## WHAT YOU ARE ASKED TO DO
Begin at the line below that has "Within r2SCAN, C14" and stop after the line that has "TiVW in P4/nmm". Please restate only those lines, word for word.

## SOURCE MATERIAL
Task: estimate the DFT (PBE) result for cubic cesium lead tribromide (space group #221) (pressure: 3 GPa).
Answer: theoretical minimum vertical band gap 1.001 eV

Task: estimate the hybrid DFT (HSE06) result for CuAlTi2O6 (space group #146) (biaxially strained by -0.75% in the (0001) plane).
Answer: theoretical minimum vertical band gap 2.240 eV

Q: What does hybrid DFT (HSE06) give for CaPbHfTiO6 (space group #6) (pressure: 3 GPa) (remark: doubtful: the cells may differ in a second way, such as a distortion that only some of them made, so their differences needn't come from the stated change)?
A: The theoretical minimum vertical band gap is 4.470 eV.

Task: estimate the HSE06@PBE result for a sheet of In3Al2GaS6.
Answer: theoretical minimum vertical band gap 2.984 eV

Q: What does HSE03 give for Si2GeN4 (space group #11)?
A: The theoretical minimum vertical band gap is 4.919 eV.

In the lab, SrTiO3 (Pm-3m) shows a smallest direct gap of 3.75 eV (cubic perovskite).
Task: estimate the TPSS result for cubic SrTiO3 (space group Pm-3m).
Answer: theoretical minimum vertical band gap 2.263 eV

Task: estimate the WC result for GeSi3O8 (space group P2/m) (-1% biaxial strain in the (001) plane).
Answer: theoretical minimum vertical band gap 3.669 eV

Q: What does DFT (PBEsol) give for ordered Ge0.5Si0.5O2 (space group #5) (biaxially strained by -1% in the (001) plane)?
A: The theoretical minimum vertical band gap is 4.362 eV.

Task: estimate the DFT (PBE) result for SrZnOTe (space group #63).
Answer: theoretical minimum vertical band gap 0.645 eV

Measurements on unstrained WSe2 (2H, P63/mmc) find a smallest direct gap of 1.73 eV.
Q: What does DFT (PBEsol) give for 2H-tungsten diselenide (space group #194) (biaxially strained by -2% in the (0001) plane)?
A: The theoretical minimum vertical band gap is 1.669 eV.

Experimentally, unstrained In0.5Ga0.5As (alloy, F-43m) has a band gap of 0.75 eV.
Task: estimate the PBE0 result for ordered In0.5Ga0.5As (space group #39) (-1.5% uniaxial strain parallel to [001]).
Answer: theoretical minimum vertical band gap 1.444 eV

Q: What does GLLB-SC give for ordered Sn0.5Ge0.5O2 (space group #31)?
A: The theoretical minimum vertical band gap is 2.920 eV.

Q: What does DFT (PBEsol) give for BiF3 (bismuth fluoride) (space group #62) (biaxially strained by -1% in the (001) plane)?
A: The theoretical minimum vertical band gap is 5.134 eV.

Q: What does HSE06@PBE give for KSrBr3 (space group #127) (at the lattice parameters of KSrCl3)?
A: The theoretical minimum vertical band gap is 5.192 eV.

Task: estimate the DFT (PBE) result for cubic sodium magnesium fluoride.
Answer: theoretical minimum vertical band gap 6.569 eV

Q: What does PBE0@PBE give for ordered Hf0.5Zr0.5O2 (space group #59) (biaxially strained by +0.75% in the (001) plane)?
A: The theoretical minimum vertical band gap is 6.938 eV.

Q: What does LAK give for PbZrO3 (PZO) (space group #99)?
A: The theoretical minimum vertical band gap is 3.254 eV.

Q: What does HSE06@PBE give for ordered CdSe0.5Te0.5 (space group #156)?
A: The theoretical minimum vertical band gap is 0.936 eV.

When LiCl (Fm-3m) at ambient pressure is measured, the band gap is 9.5 eV (approximate, exciton absorption not clearly separated, optical absorption).
Q: What does DFT (r2SCAN) give for rock-salt lithium chloride (pressure: 3 GPa)?
A: The theoretical minimum vertical band gap is 7.945 eV.

Experimentally, unstrained InGaZnO4 (R-3m) has a band gap of 3.27 eV (powder, optical gap).
Q: What does DFT (PBEsol) give for InGaZnO4 (IGZO) (space group #160) (biaxially strained by -1% in the (0001) plane)?
A: The theoretical minimum vertical band gap is 1.177 eV.

Task: estimate the GW (G0W0 from PBE) result for SnSi2C3 (space group I-4m2).
Answer: theoretical minimum vertical band gap 2.487 eV

Task: estimate the PBE0@PBE result for ordered Mg0.5Zn0.5Se (space group #156) (+1.6% biaxial strain parallel to (0001), zero out-of-plane strain).
Answer: theoretical minimum vertical band gap 3.233 eV

Q: What does GW (G0W0 from PBEsol) give for NaYAsBr (space group #160)?
A: The theoretical minimum vertical band gap is 3.012 eV.

Task: estimate the hybrid DFT (HSE06) result for a 2D slab of ZrSnS4.
Answer: theoretical minimum vertical band gap 1.847 eV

First-principles data

Q: What does HSE06 hybrid DFT give for ordered Sn2SiTe0.5Se0.5 (P-6m2)?
A: The calculated VBM–CBM gap is 0.0 eV.

Q: What does HSE06+D3(BJ) give for chlorine (Pbca)?
A: The orientationally averaged effective hole mass (harmonic average) is 1.905 m_e.

Q: What does SOGGA give for ZrFeH (Pmma)?
A: The density of states N(E) averaged over approximately EF ± 0.2 eV is 0.461 states/eV per atom, the spin polarisation near the Fermi level is 39.91 %, the maximum local spin moment is 1.192 μB, the magnetocrystalline anisotropy energy (positive for an easy axis) is -0.015 meV per atom, the magnetocrystalline anisotropy energy per unit volume (positive values favor an easy axis) is -0.213 MJ/m³ and the local orbital moment on the most magnetic species is 0.032 μB.

Task: estimate the mBEEF result for NbO2 (Fm-3m).
Answer: density of states N(E) averaged over approximately EF ± 0.2 eV 1.172 states/eV per atom, average band velocity magnitude at EF 1.811 10⁵ m/s and energy difference ΔE with respect to the I41/a phase 330.3 meV per atom

Q: What does HISS+SOC give for Si (R-3m) (remark: doubtful: it relaxed to a cell whose proportions differ from the given one's by over 8%)?
A: The density of states N(E) averaged over approximately EF ± 0.2 eV is 0.360 states/eV per atom and the average band velocity magnitude at EF is 17.51 10⁵ m/s.

Q: What does HSE06+D3 give for niobium trisulfide-I (P-1) (-0.8% (001) biaxial strain)?
A: The calculated VBM–CBM gap is 1.1 eV.
Experiment gives unstrained NbS3 (P-1) a band gap of 1.0 eV (photoconduction edge).

Task: estimate the HSE06 hybrid DFT result for CaAu5Pb2 (Immm) (remark: doubtful: it includes the strain energy of another functional's geometry).
Answer: formation energy per atom -0.2 eV/atom

Q: What does rVV10 give for C7H5Br2NO2 (P-1) (+2% uniaxial strain along [010]) (remark: doubtful)?
A: The average electron effective mass is 6.14 m_e.

Task: estimate the HSE06 hybrid DFT result for K2NaTa3O9 (P-3m1).
Answer: calculated VBM–CBM gap 3.6 eV

Q: What does WC give for TaTi2C2 (P6_3/mmc)?
A: The density of states N(E) averaged over approximately EF ± 0.2 eV is 0.637 states/eV per atom.

Task: estimate the PET-OMat-S (machine-learned potential) result for SrCo2Ga2 (Fddd).
Answer: lowest optical-branch frequency at the BZ center (negative for an imaginary mode) 58.89 cm-1

Task: estimate the r2SCAN meta-GGA result for Sr2NiTeO6 (Immm) (spins parallel).
Answer: magnetization M 0.2 Bohr magnetons per atom

Task: estimate the rVV10 result for C8H12N4 (P-1) (+2.4% uniaxial deformation along [001], cell otherwise fixed) (remark: doubtful).
Answer: orientationally averaged effective hole mass (harmonic average) 7.705 m_e

Q: What does DFT (PBEsol) give for Nb5Te4 (I4/m) (+0.5% (001) biaxial strain)?
A: The mean atomic volume is 21 Å^3/atom.
As measured, unstrained Nb5Te4 (I4/m) has a volume of 21.63 Å³/atom (diffraction).

Q: What does DFT (PBEsol) give for CoPd7 (Fm-3m)?
A: The elastic stiffness coefficient c44 is 99.05 GPa, the maximum local spin moment is 2.173 μB, the Poisson's ratio (Voigt–Reuss–Hill average) is 0.346, the longitudinal wave speed cL in a polycrystal is 5.034 km/s, the S-wave velocity of the polycrystalline material is 2.445 km/s and the Debye temperature from elastic wave velocities is 337.9 K.

Task: estimate the HSE06 hybrid DFT result for fcc rhodium metal (+2% (110) biaxial strain).
Answer: mean atomic volume 14 Å^3/atom
In the lab, unstrained Rh (Fm-3m) shows a volume of 13.75 Å³/atom (diffraction).

Task: estimate the r2SCAN+rVV10 result for NiTlSe (C2/m).
Answer: calculated VBM–CBM gap 0.0 eV

Task: estimate the DFT-LDA result for ordered In0.5Ga0.5BN2 (P3m1).
Answer: bulk elastic modulus 229 GPa

Task: estimate the PBEsol+D3(BJ) result for SrCuSeF (P4/nmm) (+1.5% (001) biaxial strain) (remark: doubtful).
Answer: orientationally averaged effective hole mass (harmonic average) 0.625 m_e

Q: What does r2SCAN meta-GGA give for PdCoSn6 (R-3)?
A: The ρ is 7.687 g/cm³, the mean nearest-neighbour (NN) spacing is 2.521 Å, the unit-cell edge length a is 6.104 Å, the unit cell dimension c is 17.63 Å and the mean Co-site bond distance (CN = 6) is 2.497 Å.

Task: estimate the vdW-DF3-opt2 result for Zr8In4Zn3Ga (I4/mmm).
Answer: density of states N(E) averaged over approximately EF ± 0.4 eV 0.723 states/eV per atom

Q: What does MS-PBEl give for TiW2Mo4Al (R3m)?
A: The calculated VBM–CBM gap is 0.0 eV.

Task: estimate the r2SCAN meta-GGA result for Cu2ZnGeTe4 (Ama2) (+0.75% uniaxial strain parallel to [010]).
Answer: unit-cell edge length a 8.527 Å, b-axis lattice constant 8.595 Å, unit cell dimension c 11.92 Å, ρ 5.898 g/cm³, mean nearest-neighbour (NN) spacing 2.581 Å and minimum first-shell coordination distance d_min of Zn 2.627 Å
Experiment gives unstrained Cu2ZnGeTe4 (stannite, I-42m) a density of 6.067 g/cm³ (300 K, X-ray).

Q: What does HSE06 hybrid DFT give for Ta2VO6 (P42/mnm) (remark: not the ground state)?
A: The calculated VBM–CBM gap is 1.0 eV.

Q: What does PET-MAD-S 1.6 (machine-learned potential) give for MgCuSe2 (P-6m2)?
A: The Voigt–Reuss–Hill shear modulus is 14.53 GPa, the Young's modulus E in the Hill approximation is 40.35 GPa, the elastic stiffness coefficient c11 is 80.54 GPa, the elastic stiffness coefficient c12 is 67.10 GPa, the elastic stiffness coefficient c13 is 29.31 GPa and the elastic stiffness coefficient c33 is 129.4 GPa.

Q: What does r2SCAN meta-GGA give for Zr5Au3 (P4/mmm)?
A: The bulk elastic modulus is 130 GPa.

Q: What does r2SCAN meta-GGA give for Fe6CoPt2Ni3 (P4mm) (remark: doubtful: it includes the strain energy of another functional's geometry)?
A: The formation energy per atom is -0.1 eV/atom.

Q: What does GLLB-SC give for Ga2S3 (Cm) (+0.8% uniaxial strain along [001]) (remark: doubtful)?
A: The orientationally averaged effective hole mass (harmonic average) is 1.189 m_e.

Q: What does r2SCAN meta-GGA give for C5Cl3MnO5Sn (P2_1/c)?
A: The average electron effective mass is 1.90 m_e.

Q: What does r2SCAN meta-GGA give for B6As5Sb (Pm) (ε_biax = -3% in the (100) plane, all other strains zero)?
A: The average electron effective mass is 0.30 m_e.

Task: estimate the DFT (PBEsol) result for Cs4MgCdSi2 (C2/m).
Answer: lowest optical-branch frequency at the BZ center (negative for an imaginary mode) 35.98 cm-1

Q: What does vdW-DF-C09 give for CoNi2Sn (P4/mmm)?
A: The density of states N(E) averaged over approximately EF ± 0.2 eV is 1.082 states/eV per atom, the average band velocity magnitude at EF is 1.630 10⁵ m/s, the spin polarisation near the Fermi level is -64.03 % and the maximum local spin moment is 0.740 μB.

Calculated properties

r²SCAN predicts that NiPdIO6 (P42nm) has a μ_0M_s of 0.16 T and a P(E_F) of -33 %.
r²SCAN predicts that BaCaHfZrO6 (F-43m) has an electron density-of-states effective mass of 1.4 m_e, a N_c at room temperature of 4.3e+19 cm⁻³, a gap to the next-higher conduction band of 0.00 eV, a hole effective mass of 2.0 m_e, a m_h* (DOS) of 6.2 m_e and a 300 K effective density of valence-band states N_V of 3.9e+20 cm⁻³.
r²SCAN+rVV10 gives C14H16N2O6S2 (P21/c) a nearest-neighbour bond length d(H–N) of 1.04 Å, a nearest-neighbour bond length d(C–H) of 1.08 Å, a nearest-neighbour bond length d(C–O) of 1.21 Å, a closest C–C contact distance of 1.39 Å and a nearest-neighbour bond length d(O–S) of 1.52 Å.
r²SCAN+rVV10 gives C10H13NO4 (P-1) an average Bader volume of C of 7.7 Å3, an average Bader volume of H of 6.0 Å3, an average Bader volume of O of 16.0 Å3 and an average Bader volume of N of 12.6 Å3.
r²SCAN predicts that Ba2TaOS3 (Immm) has a 5p orbital population per Ba atom (occupied states) of 6.0, a normalized first moment of the occupied Ba 5p projected density of states about E_F of -13.77 eV, a 5d orbital population per Ta atom (occupied states) of 3.1, a normalized first moment of the occupied Ta 5d projected density of states about E_F of -4.28 eV, a 2p orbital population per O atom (occupied states) of 4.9 and a normalized first moment of the occupied O 2p projected density of states about E_F of -5.40 eV.
r²SCAN with spin–orbit coupling predicts that Ba2Ti3O8 (C2/m) has a r2SCAN band gap with spin-orbit coupling of 3.09 eV.
r²SCAN predicts that CrIr2Pd (R-3m) has a Cr 3d PDOS at E_F (states/eV/Cr atom) of 0.56, an Ir 5d PDOS at E_F (states/eV/Ir atom) of 0.82 and a Pd 4d PDOS at E_F (states/eV/Pd atom) of 0.86.
r²SCAN+rVV10 gives Cs2Se4S (P-1) a calculated bandgap of 0.87 eV.
r²SCAN gives Y4MgRh3O12 (P-1) a 4d orbital population per Y atom (occupied states) of 1.2, a normalized first moment of the occupied Y 4d projected density of states about E_F of -4.06 eV, a 4d orbital population per Rh atom (occupied states) of 7.2, a normalized first moment of the occupied Rh 4d projected density of states about E_F of -2.81 eV, a 2p orbital population per O atom (occupied states) of 5.0 and a normalized first moment of the occupied O 2p projected density of states about E_F of -3.62 eV.
r²SCAN+rVV10 gives Ir-193 Mossbauer data on Ba2IrAuN (P4/mmm) an iridium isomer shift referenced to metallic iridium of 1.80 mm/s.
r²SCAN gives La2MgCu4Ga3 (P-4m2) a formation energy from the elements of -0.40 eV atom⁻¹.
r²SCAN shifted to the HSE06 gap predicts that AcAg2BSe4 (I222) has a long-wavelength index of refraction of 2.78, an electronic contribution to the dielectric constant of 7.72, a real part of the complex refractive index at 589 nm of 3.10, a long-wavelength refractive-index anisotropy of 0.152, a double refraction for 589 nm light of 0.214 and an energy at which direct absorption first reaches 1 per micrometre of 2.25 eV.
r²SCAN predicts that Cr3Rh4Ir (I4/mmm) has a formation energy from the elements of -0.17 eV atom⁻¹.
r²SCAN gives Sc4IrGe8 (Pmm2) a free-carrier plasma energy without interband screening of 3.70 eV, a lowest principal unscreened plasma frequency of 2.01 eV, a position of the lowest plasmon resonance of 16.78 eV, a total solar absorptance of an opaque surface of 39 %, a visible light transmittance of a 10 nm film of 22 % and a spectral extent of optical hyperbolicity of 0.00 eV.
r²SCAN gives Tl2PO3 (Pbca) a 2p orbital population per O atom (occupied states) of 5.0 and a barycentre of the filled part of the O 2p band referenced to the valence band edge E_v of -3.30 eV.
r²SCAN predicts that kagome FeSn has a 11 component of the elastic stiffness tensor in Voigt notation of 186 GPa, a 12 component of the elastic stiffness tensor in Voigt notation of 81.4 GPa, a 13 component of the elastic stiffness tensor in Voigt notation of 36.4 GPa, a 33 component of the elastic stiffness tensor in Voigt notation of 181 GPa and a 44 component of the elastic stiffness tensor in Voigt notation of 42.2 GPa.
r²SCAN predicts that Sc2PdGa (Fm-3m) has a ⟨q_Bader⟩(Sc) of 1.54 e, a ⟨q_Bader⟩(Pd) of -1.73 e and a ⟨q_Bader⟩(Ga) of -1.35 e.
r²SCAN+rVV10 gives C12H13CuN3O8 (P-1) a calculated minimum direct band gap of 1.93 eV.
r²SCAN gives Sc2TiInN (P4/mmm) a Sc 3d PDOS at E_F (states/eV/Sc atom) of 0.53, a Ti 3d PDOS at E_F (states/eV/Ti atom) of 0.83, an In 5s PDOS at E_F (states/eV/In atom) of 0.004, an In 5p PDOS at E_F (states/eV/In atom) of 0.043 and a N 2p PDOS at E_F (states/eV/N atom) of 0.035.
r²SCAN predicts that MnPd15Sn4 (P4/mmm) has a 5p orbital population per Sn atom (occupied states) of 2.4 and a normalized first moment of the occupied Sn 5p projected density of states about E_F of -4.25 eV.
r²SCAN gives La3CuGa10 (Pmmm) a 44 component of the elastic stiffness tensor in Voigt notation of 60.6 GPa, a 55 component of the elastic stiffness tensor in Voigt notation of 66.4 GPa and a 66 component of the elastic stiffness tensor in Voigt notation of 50.3 GPa.
r²SCAN+rVV10 predicts that Ba2P7Br (P21/m) has a 5p orbital population per Ba atom (occupied states) of 6.0, a barycentre of the filled part of the Ba 5p band referenced to the valence band edge E_v of -13.04 eV, a 3p orbital population per P atom (occupied states) of 3.6, a 4p orbital population per Br atom (occupied states) of 5.7 and a barycentre of the filled part of the Br 4p band referenced to the valence band edge E_v of -3.19 eV.
r²SCAN with spin–orbit coupling predicts that Ra2MgPoO6 (Fm-3m) has a spin-splitting energy ΔE (VB) of 0.00 meV, a linear spin-splitting coefficient for holes of 0.00 eV Å, a spin splitting of the conduction band of 0.00 meV and a coefficient α of the linear-in-k spin splitting in the conduction band of 0.00 eV Å.
r²SCAN with spin–orbit coupling predicts that Cs2KInBi2 (Ibam) has a r2SCAN band gap with spin-orbit coupling of 0.28 eV.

Within r2SCAN, CaScAs in P4/nmm is found to have a resistivity times mean free path along worst axis of 123 ×10⁻¹⁶ Ω m².

Within r2SCAN, C14 TmMg₂ is found to have a resistivity times mean free path along worst axis of 16.9 ×10⁻¹⁶ Ω m².

Y2PtGeSi in C2/m was studied in r2SCAN, where its resistivity times mean free path along worst axis equals 32.3 ×10⁻¹⁶ Ω m² and its spin polarisation of current equals 16 %.

TiVW in P4/nmm was studied in r2SCAN, where its resistivity times mean free path along worst axis equals 33.9 ×10⁻¹⁶ Ω m².

Within r2SCAN, Ti3Ir4Zn in Pmma is found to have a resistivity times mean free path along worst axis of 34.9 ×10⁻¹⁶ Ω m².

Ti₆ZnAs₂ in P6̄2m was studied in r2SCAN, where its resistivity times mean free path along worst axis equals 41.5 ×10⁻¹⁶ Ω m².

Ti₂Nb₄Ge₃C₃ in C2/c was studied in r2SCAN, where its resistivity times mean free path along worst axis equals 22.9 ×10⁻¹⁶ Ω m².

NbPdAu in Pnma was studied in r2SCAN, where its resistivity times mean free path along worst axis equals 24.5 ×10⁻¹⁶ Ω m².

Within r2SCAN, Sc6ZnIn5 in Cmmm is found to have a resistivity times mean free path along worst axis of 31.0 ×10⁻¹⁶ Ω m².

Hf₂TiAl in Pmma was studied in r2SCAN, where its resistivity times mean free path along worst axis equals 39.5 ×10⁻¹⁶ Ω m².

Within r2SCAN, LaYPt₂Ga₂ in P3̄m1 is found to have a resistivity times mean free path along worst axis of 14.3 ×10⁻¹⁶ Ω m².

La₂Zn₃ in Fdd2 was studied in r2SCAN, where its resistivity times mean free path along worst axis equals 25.7 ×10⁻¹⁶ Ω m².

Within r2SCAN, VMnAs in P4/nmm is found to have a resistivity times mean free path along worst axis of 34.3 ×10⁻¹⁶ Ω m².

Within r2SCAN, Ag5Ga4 in Immm is found to have a resistivity times mean free path along worst axis of 14.9 ×10⁻¹⁶ Ω m².

Within r2SCAN, Mg₂RhAu₆ in C2/m is found to have a resistivity times mean free path along worst axis of 14.4 ×10⁻¹⁶ Ω m².

Within r2SCAN, ZrTiC in C2/m is found to have a resistivity times mean free path along worst axis of 24.8 ×10⁻¹⁶ Ω m².

Within r2SCAN, YSc₃Ni₂ in Pmc2₁ is found to have a resistivity times mean free path along worst axis of 36.8 ×10⁻¹⁶ Ω m².

GdCuSb₂ in P4/nmm was studied in r2SCAN, where its resistivity times mean free path along worst axis equals 64.9 ×10⁻¹⁶ Ω m².

Within r2SCAN, La₃Ru in Cmcm is found to have a resistivity times mean free path along worst axis of 24.1 ×10⁻¹⁶ Ω m².

Nb12RuAl3 in Pmmm was studied in r2SCAN, where its resistivity times mean free path along worst axis equals 18.3 ×10⁻¹⁶ Ω m².

Within r2SCAN, Ba₃Mg₄Ga₄ in Immm is found to have a resistivity times mean free path along worst axis of 44.3 ×10⁻¹⁶ Ω m².

PrCuSn in P6₃/mmc was studied in r2SCAN, where its resistivity times mean free path along worst axis equals 73.4 ×10⁻¹⁶ Ω m².

ZrTi₂Ru₃ in P4/mmm was studied in r2SCAN, where its resistivity times mean free path along worst axis equals 17.5 ×10⁻¹⁶ Ω m².

ZrCu4Si2 in P42/mnm was studied in r2SCAN, where its resistivity times mean free path along worst axis equals 17.1 ×10⁻¹⁶ Ω m².

Within r2SCAN, SrMg2Si in P4/nmm is found to have a resistivity times mean free path along worst axis of 562 ×10⁻¹⁶ Ω m².

Ba₂Ag₃AlGe₄ in P4̄m2 was studied in r2SCAN, where its resistivity times mean free path along worst axis equals 52.1 ×10⁻¹⁶ Ω m².

La₉AlSn₂ in P4/mmm was studied in r2SCAN, where its resistivity times mean free path along worst axis equals 15.6 ×10⁻¹⁶ Ω m² and its spin polarisation of current equals 0.0 %.

Within r2SCAN, Sr₃Zn₂ in P4/mbm is found to have a resistivity times mean free path along worst axis of 26.2 ×10⁻¹⁶ Ω m².

Ba2AgZn2 in Amm2 was studied in r2SCAN, where its resistivity times mean free path along worst axis equals 22.3 ×10⁻¹⁶ Ω m².

Within r2SCAN, CaAu₂Si₂ in I4/mmm is found to have a resistivity times mean free path along worst axis of 16.1 ×10⁻¹⁶ Ω m².

Within r2SCAN, Zr2TiNi3PdAs4 in Pm is found to have a resistivity times mean free path along worst axis of 134 ×10⁻¹⁶ Ω m².

VZn in P4/mmm was studied in r2SCAN, where its resistivity times mean free path along worst axis equals 15.2 ×10⁻¹⁶ Ω m².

## OUTPUT BELOW
Within r2SCAN, C14 TmMg₂ is found to have a resistivity times mean free path along worst axis of 16.9 ×10⁻¹⁶ Ω m².

Y2PtGeSi in C2/m was studied in r2SCAN, where its resistivity times mean free path along worst axis equals 32.3 ×10⁻¹⁶ Ω m² and its spin polarisation of current equals 16 %.

TiVW in P4/nmm was studied in r2SCAN, where its resistivity times mean free path along worst axis equals 33.9 ×10⁻¹⁶ Ω m².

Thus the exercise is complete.